───── SUPPLIED TEXT

The code for the Subformer, from the EMNLP 2021 Findings paper: "Subformer: Exploring Weight Sharing for Parameter Efficiency in Generative Transformers", by Machel Reid, Edison Marrese-Taylor, and Yutaka Matsuo

Machel Reid

Last update: Dec 27, 2022

Related tags

Overview

Subformer

This repository contains the code for the Subformer. To help overcome this we propose the Subformer, allowing us to retain performance while reducing parameters in generative Transformers from 25% ~ 70%. The Subformer consists of the following two techniques:

Sandwich-style parameter sharing, in which we share all the layers in a block except the first and last. This allows us the use the central shared layers --"sandwich module" -- as a large representation learner (similar to BERT vs ALBERT) while the input and output model layers are able to focus on more specific representations for token prediction/generation while maintaining performance.
For our sequence to sequence tasks, we also introduce SAFE (self-attentive factorized embeddings), which help us reduce embedding parameters significantly, while still retaining performance.

──────────

§ WHAT THE TASK REQUIRES:
Use the Subformer page to answer these short questions.
(a) On what date was the page last updated?
(b) In sandwich-style parameter sharing, which layers in a block are not shared?
(c) What does the abbreviation SAFE stand for?

───── DATASET CONTENT

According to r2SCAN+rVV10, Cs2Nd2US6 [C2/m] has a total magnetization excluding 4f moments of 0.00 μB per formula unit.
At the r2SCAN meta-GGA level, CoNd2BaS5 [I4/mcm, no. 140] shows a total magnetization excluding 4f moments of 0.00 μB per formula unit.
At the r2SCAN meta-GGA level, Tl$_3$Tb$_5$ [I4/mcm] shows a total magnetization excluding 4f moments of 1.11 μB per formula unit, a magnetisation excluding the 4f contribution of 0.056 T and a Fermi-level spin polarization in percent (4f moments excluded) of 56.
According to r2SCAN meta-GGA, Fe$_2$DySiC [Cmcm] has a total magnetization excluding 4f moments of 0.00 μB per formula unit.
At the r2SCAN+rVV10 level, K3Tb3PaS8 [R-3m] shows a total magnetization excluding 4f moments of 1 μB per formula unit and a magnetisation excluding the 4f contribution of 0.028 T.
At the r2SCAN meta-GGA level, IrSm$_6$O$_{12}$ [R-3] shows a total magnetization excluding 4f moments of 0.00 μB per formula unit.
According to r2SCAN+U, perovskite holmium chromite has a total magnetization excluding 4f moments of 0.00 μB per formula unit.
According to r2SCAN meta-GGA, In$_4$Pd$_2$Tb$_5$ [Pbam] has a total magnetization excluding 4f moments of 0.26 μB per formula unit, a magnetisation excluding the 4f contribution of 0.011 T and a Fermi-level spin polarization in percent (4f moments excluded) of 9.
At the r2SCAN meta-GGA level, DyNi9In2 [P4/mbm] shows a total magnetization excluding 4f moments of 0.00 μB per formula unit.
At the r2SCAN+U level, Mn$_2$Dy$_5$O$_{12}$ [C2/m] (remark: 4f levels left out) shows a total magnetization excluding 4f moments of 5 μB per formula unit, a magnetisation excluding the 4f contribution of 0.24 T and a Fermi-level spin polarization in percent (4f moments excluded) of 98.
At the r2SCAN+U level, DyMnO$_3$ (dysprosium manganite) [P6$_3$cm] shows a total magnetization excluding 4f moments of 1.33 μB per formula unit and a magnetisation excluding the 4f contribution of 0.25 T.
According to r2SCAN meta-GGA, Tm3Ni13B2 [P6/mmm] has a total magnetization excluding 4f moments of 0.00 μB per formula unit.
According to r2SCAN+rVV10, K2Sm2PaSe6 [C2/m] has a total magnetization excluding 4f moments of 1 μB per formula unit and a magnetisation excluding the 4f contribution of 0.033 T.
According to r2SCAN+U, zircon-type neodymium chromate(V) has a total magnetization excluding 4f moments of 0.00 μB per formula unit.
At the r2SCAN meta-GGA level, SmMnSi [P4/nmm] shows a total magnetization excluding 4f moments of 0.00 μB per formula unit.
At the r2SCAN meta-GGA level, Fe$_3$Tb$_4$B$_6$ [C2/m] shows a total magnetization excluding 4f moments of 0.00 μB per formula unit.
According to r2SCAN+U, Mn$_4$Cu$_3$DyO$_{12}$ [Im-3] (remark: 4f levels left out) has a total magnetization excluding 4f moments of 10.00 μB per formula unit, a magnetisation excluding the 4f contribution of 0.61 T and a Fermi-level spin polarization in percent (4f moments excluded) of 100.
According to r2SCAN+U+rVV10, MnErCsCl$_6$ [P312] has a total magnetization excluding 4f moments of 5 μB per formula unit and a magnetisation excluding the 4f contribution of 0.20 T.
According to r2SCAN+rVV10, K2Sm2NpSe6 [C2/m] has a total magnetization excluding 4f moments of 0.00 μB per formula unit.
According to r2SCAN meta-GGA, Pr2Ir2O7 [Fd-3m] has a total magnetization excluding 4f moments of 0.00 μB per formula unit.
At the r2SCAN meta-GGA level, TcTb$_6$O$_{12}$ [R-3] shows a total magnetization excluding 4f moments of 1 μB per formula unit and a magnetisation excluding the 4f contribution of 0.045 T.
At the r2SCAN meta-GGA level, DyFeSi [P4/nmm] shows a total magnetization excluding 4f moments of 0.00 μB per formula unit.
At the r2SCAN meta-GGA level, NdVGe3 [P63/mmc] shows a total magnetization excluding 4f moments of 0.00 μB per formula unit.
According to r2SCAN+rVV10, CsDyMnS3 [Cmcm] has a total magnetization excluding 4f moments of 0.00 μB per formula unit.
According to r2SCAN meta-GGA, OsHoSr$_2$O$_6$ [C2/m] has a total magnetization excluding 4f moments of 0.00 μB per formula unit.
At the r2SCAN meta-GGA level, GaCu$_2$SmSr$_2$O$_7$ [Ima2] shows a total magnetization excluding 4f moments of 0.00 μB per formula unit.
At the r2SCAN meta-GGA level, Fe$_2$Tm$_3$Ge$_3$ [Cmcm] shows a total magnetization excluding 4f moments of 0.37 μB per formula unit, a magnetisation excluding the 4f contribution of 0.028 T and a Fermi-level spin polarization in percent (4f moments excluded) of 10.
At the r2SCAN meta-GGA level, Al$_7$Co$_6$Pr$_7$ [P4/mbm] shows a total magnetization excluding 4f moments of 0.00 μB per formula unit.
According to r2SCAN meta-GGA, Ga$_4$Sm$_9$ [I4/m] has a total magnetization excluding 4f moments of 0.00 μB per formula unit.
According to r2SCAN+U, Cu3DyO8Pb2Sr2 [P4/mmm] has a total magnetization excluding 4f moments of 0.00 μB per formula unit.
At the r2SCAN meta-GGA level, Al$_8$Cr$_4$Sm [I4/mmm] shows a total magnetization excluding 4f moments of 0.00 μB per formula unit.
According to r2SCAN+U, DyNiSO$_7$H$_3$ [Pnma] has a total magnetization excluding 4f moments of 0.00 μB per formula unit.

──────────

§ RESPONSE TO THE EXERCISE:
(a) Dec 27, 2022
(b) The first and last layers
(c) Self-attentive factorized embeddings